1 2 3 Previous Next 42 Replies Latest reply on Jan 7, 2005 2:48 AM by 807596

# HashSort?

Okay, I was just writing a method that sorts an array of ints with very, very, quick runtime- much better than Quicksort and even Radix.

public static int[] sort(int[] a)
{
int[] sorted = new int[getMax(a)+1];
for(int i = 0; i < a.length; i++)
sorted[a[i]] = a; //assigns the value to the array[value] somewhat like hashing
int free = 0;
/*
*Note: This for loop is optional, it just eliminates empty spaces in O(n)
*/
for(int k = 0; k < sorted.length; k++)
{
if(sorted[k]==0)
free = k;
else
{
sorted[free] = sorted[k];
sorted[k] = 0;
}
}
return sorted;
}

This makes this algorithm O(n+N), where the least efficient aspect is eliminating the empty spaces(zeros).
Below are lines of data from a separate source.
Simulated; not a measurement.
{"formula": "La4Os6O19", "space_group": "I23", "property": "band gap", "method": {"name": "HSE06, without phonons or spin–orbit coupling", "program": "dft", "known_error": "In our one test on a magnet of a 4d or 5d metal HSE06's gap was about 2 eV wider than the measured one, and in 44 magnetic insulators of 3d metals it missed by 0.7 eV on average."}, "notes": ["The least direct gap is taken within one spin.", "HSE06's band edges were sought on its k-mesh, at points where the ground state's bands lie at or near their edges, and where its own levels pointed to a narrower gap. So a place that symmetry doesn't fix is usually taken from those bands, and is only rough.", "HSE06 with spin–orbit coupling isn't set up here for magnets.", "Spin–orbit coupling, which is left out, may change this gap.", "An atomic sphere holds only a third to three quarters of a 4d or 5d ion's spin.", "Coordinates of k are in the reciprocal axes of the conventional cell.", "The remaining notes are on the crystal's structure and ground state.", "Without a U, r²SCAN can turn an insulating oxide or halide with moments into a metal.", "The magnetic orders were compared without spin–orbit coupling, which is strong on Os, and can change which is lowest.", "r²SCAN can give a metal moments that are too large, or that the real one lacks, and can choose the wrong order."], "caution": "Some of these results are doubtful; see the notes after them.", "structure": {"cell": {"a": 9.048}, "sites": [["La", "8c", 0.1594, 0.1594, 0.1594], ["Os", "12e", 0.3649, 0.5, 0], ["O", "2a", 0, 0, 0], ["O", "12d", 0.3237, 0, 0], ["O", "24f", 0.0226, 0.3441, 0.7169]], "relaxed_in": "r²SCAN", "starting_structure": "a measured one from the Crystallography Open Database"}, "values": {"band_gap_eV": 0.4, "gap_type": "indirect", "valence_top_at": "near k = (0.4, 0, 0)", "conduction_bottom_at": "Γ", "least_direct_gap_eV": 0.53, "least_direct_gap_at": "Γ", "band_gap_with_spin_orbit_eV": null, "sizes_of_the_largest_moments_within_atomic_spheres_μB": {"Os": 0.71}}, "ground_state": {"method": "r²SCAN", "program": "dft", "energy_above_hull_meV_per_atom": 0, "band_gap_eV": 0.0, "band_gap_with_spin_orbit_eV": 0.0, "magnetic_order": "ferrimagnetic"}, "notes_on_the_results": {"notes": ["At their nearest, the two edges' k-points lie 0.28 Å⁻¹ apart.", "Both edges belong to the minority spin.", "HSE06 can hold up moments and open a false gap in a compound of a 4d or 5d metal that is really a metal, as many ruthenates and molybdates are.", "The remaining notes are on the crystal's structure and ground state.", "In its magnetic order, a distortion shifts atoms by up to 0.01 Å, which is averaged out in the structure that is given.", "Spin–orbit coupling takes the ground state's density of states at the Fermi level from 0.03 to 0.09 per eV per atom."]}, "run_times": {"this_property": ["HSE06 single point with band energies, 2 runs (29 atoms, 45 k-points, spin-polarised): 2.0 min (bands at 6 k-points) and 2.0 min (bands at 4 k-points) on 16 vCPUs (AMD EPYC).", "HSE06 single point with band energies (29 atoms, 45 k-points, bands at 6 k-points, spin-polarised): 3.5 min on 32 vCPUs (AMD EPYC).", "PBEsol+U single point, 4 runs (29 atoms, 2×2×2 k-mesh, spin-polarised): 14 to 43 s each on 4 vCPUs (AMD EPYC), summing to 94 s.", "PBEsol+U search for the lowest filling of the orbitals (29 atoms, 2×2×2 k-mesh, spin-polarised, light settings): 9.7 min on 4 vCPUs (AMD EPYC).", "Together these used 3.7 vCPU-hours."]}}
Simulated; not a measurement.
{"formula": "La2TaIr4Ge3", "space_group": "P-4m2", "property": "plasma frequency and Fermi velocity", "method": {"name": "r²SCAN", "program": "The DFT code and BoltzTraP2 26.3.1", "known_error": "In our tests on 28 metals, its plasma frequencies missed the measured ones by 13% in the median and were mostly too high, most of all in the magnets Fe and FeSn, at 1.7 and 2.6 times the measured."}, "notes": ["BoltzTraP2 interpolated the bands from 115 irreducible k-points. The sums over the Fermi surface are at 300 K, without spin–orbit coupling. The plasma frequency is Drude's, unscreened. All electrons are taken to have one mean free path λ, which isn't calculated. Correlations that make electrons heavier are left out."], "structure": {"cell": {"a": 4.241, "c": 10.606}, "sites": [["La", "2g", 0, 0.5, 0.2573], ["Ta", "1a", 0, 0, 0], ["Ir", "1c", 0.5, 0.5, 0.5], ["Ir", "1d", 0, 0, 0.5], ["Ir", "2g", 0, 0.5, 0.8634], ["Ge", "1b", 0.5, 0.5, 0], ["Ge", "2g", 0, 0.5, 0.6261]], "relaxed_in": "r²SCAN", "starting_structure": "a calculated one from the Alexandria database"}, "values": {"plasma_frequency_eV": 2.2, "rms_fermi_velocity_1e5_m_per_s": 2.31, "resistivity_times_mean_free_path_1e-16_ohm_m2": 29.3, "lowest_plasma_frequency_eV": 1.1, "highest_plasma_frequency_eV": 2.58, "resistivity_times_mean_free_path_along_best_axis_1e-16_ohm_m2": 22.5, "resistivity_times_mean_free_path_along_worst_axis_1e-16_ohm_m2": 73.3}, "ground_state": {"method": "r²SCAN", "program": "dft", "energy_above_hull_meV_per_atom": 21, "magnetic_order": "none"}, "notes_on_the_results": {"notes": ["The plasma frequency is 2.58 eV in the ab plane and 1.10 along c, with a root mean square of 2.20. On their own k-mesh, these sums have 0.66 states per eV and atom at the Fermi level.", "The resistivity times λ is 22.5 × 10⁻¹⁶ Ω m² in the ab plane and 73.3 along c, with a harmonic mean of 29.3."]}, "run_times": {"this_property": ["r²SCAN single point with band energies (10 atoms, 256 k-points, bands at 50 k-points): 25 s on 4 vCPUs (AMD EPYC).", "r²SCAN single point with band energies, 2 runs (10 atoms, 256 k-points): 15 s (bands at 115 k-points) and 22 s (bands at 320 k-points) on 16 vCPUs (AMD EPYC).", "BoltzTraP2, band interpolation and Boltzmann transport, 2 runs (10 atoms, 6 bands): 4 s (50 irreducible k-points) and 4 s (115 irreducible k-points) on 4 vCPUs (AMD EPYC).", "Together these used 12 vCPU-minutes."]}}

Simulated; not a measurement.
{"formula": "AcAlMoO6", "space_group": "P312", "property": "effective masses", "method": {"name": "r²SCAN without spin–orbit coupling or phonons, as the bare bands' conductivity masses, averaged over each edge's carriers at 300 K", "program": "The DFT code and BoltzTraP2 26.3.1", "known_error": "In our tests against HSE06 with spin–orbit coupling, r²SCAN's mean masses were 8% off for the electrons of 12 semiconductors and 13% off for the holes of nine, which were mostly too light."}, "notes": ["A carrier's mass is the harmonic mean over directions.", "The distance to the next band is the least at one k-point, among the states within 0.1 eV of the edge.", "Spin–orbit coupling on its heavy atoms can change the masses markedly.", "The remaining notes are on the crystal's structure and ground state.", "The gap in r²SCAN is typically 20 to 30% too narrow, by our tests."], "values": {"electron_mass_mₑ": 1.5, "electron_masses_by_direction_mₑ": {"in the ab plane": 1.3, "along c": 1.9}, "electron_density_of_states_mass_mₑ": 1.4, "effective_density_of_conduction_states_at_300_K_per_cm3": 4.2e+19, "conduction_bottom_at": "Γ", "distance_to_the_next_conduction_band_eV": 0.6, "hole_mass_mₑ": 2.0, "hole_masses_by_direction_mₑ": {"in the ab plane": 3.0, "along c": 1.2}, "hole_density_of_states_mass_mₑ": 2.0, "effective_density_of_valence_states_at_300_K_per_cm3": 7e+19, "valence_top_at": "Γ", "distance_to_the_next_valence_band_eV": 0.35}, "structure": {"cell": {"a": 5.087, "c": 5.333}, "sites": [["Al", "1a", 0, 0, 0], ["Ac", "1d", "1/3", "2/3", 0.5], ["Mo", "1e", "2/3", "1/3", 0], ["O", "6l", 0.3315, 0.0544, 0.798]], "relaxed_in": "r²SCAN", "starting_structure": "a calculated one from the Alexandria database"}, "ground_state": {"method": "r²SCAN", "program": "dft", "energy_above_hull_meV_per_atom": 53, "magnetic_order": "none"}, "run_times": {"this_property": ["r²SCAN single point with band energies, 3 runs (9 atoms, 81 k-points): from 7 s (bands at 15 k-points) to 15 s (bands at 65 k-points) on 4 vCPUs, summing to 36 s.", "r²SCAN single point with band energies, 2 runs (9 atoms, 81 k-points, bands at 320 k-points): 16 to 19 s each on 16 vCPUs (Intel Xeon).", "BoltzTraP2, band interpolation and Boltzmann transport (9 atoms, 4 bands, 168 irreducible k-points): 7 s on 4 vCPUs (AMD EPYC).", "Together these used 12 vCPU-minutes."]}}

As of now, I am not concerned about duplicates (dont want to get into buckets) and the numbers must be positive as well.
1.)
Is there any way to improve the efficiency of this sort? (runtime, not O notation)
- a thought- would using an ArrayList make it more efficient? (eliminates one loop)
the downside would be that I would have to store the values as Integers.
Also, would using ArrayList.trimToSize() be a good idea here?

2.)
And, is there any easy way to apply this to objects?
-here is my plan (very very inefficient though)
use obj.toString() to gen a distinct string value for each object
convert this string to a char array (String.toCharArray())
and than convert each character to a number to use as a key
but this makes the algorithm n^2, ie totally useless in my case

Sorry for the intolerable length of this post.
Thanks for you efforts...
• ###### 1. Re: HashSort?
1.)
Is there any way to improve the efficiency of this
sort? (runtime, not O notation)
- a thought- would using an ArrayList make it more
efficient? (eliminates one loop)
the downside would be that I would have to store the
values as Integers.
Try it and find out.
Also, would using ArrayList.trimToSize() be a good
idea here?
Try it and find out.

>
2.)
And, is there any easy way to apply this to objects?
-here is my plan (very very inefficient though)
use obj.toString() to gen a distinct string value for
each object
convert this string to a char array
(String.toCharArray())
and than convert each character to a number to use as
a key
Why not just call hashCode() on each object?
• ###### 2. Re: HashSort?
yes, i thought about using hashCode() before.
There is a problem however:
i thought the hashCode() was just a random number that is unique to the object.
If the hashCode() is random, it is no use for ordering the object.
At least that was my understanding:
String s1 = "abc";
String s2 = "xyz";
s1.hashCode() is not necessarily less than s2.hashCode(), correct?
• ###### 3. Re: HashSort?
i thought the hashCode() was just a random number that is unique to the object.
no, it's not random. and no, it's not unique...
• ###### 4. Re: HashSort?
If the hashCode() is random, it is no use for ordering the object.
At least that was my understanding:
String s1 = "abc";
String s2 = "xyz";
s1.hashCode() is not necessarily less than s2.hashCode(), correct?
why s1.hashCode() should be less than s2.hashCode()? did you mean the only one sort exists in world is ascending sort (if 'a' < 'z').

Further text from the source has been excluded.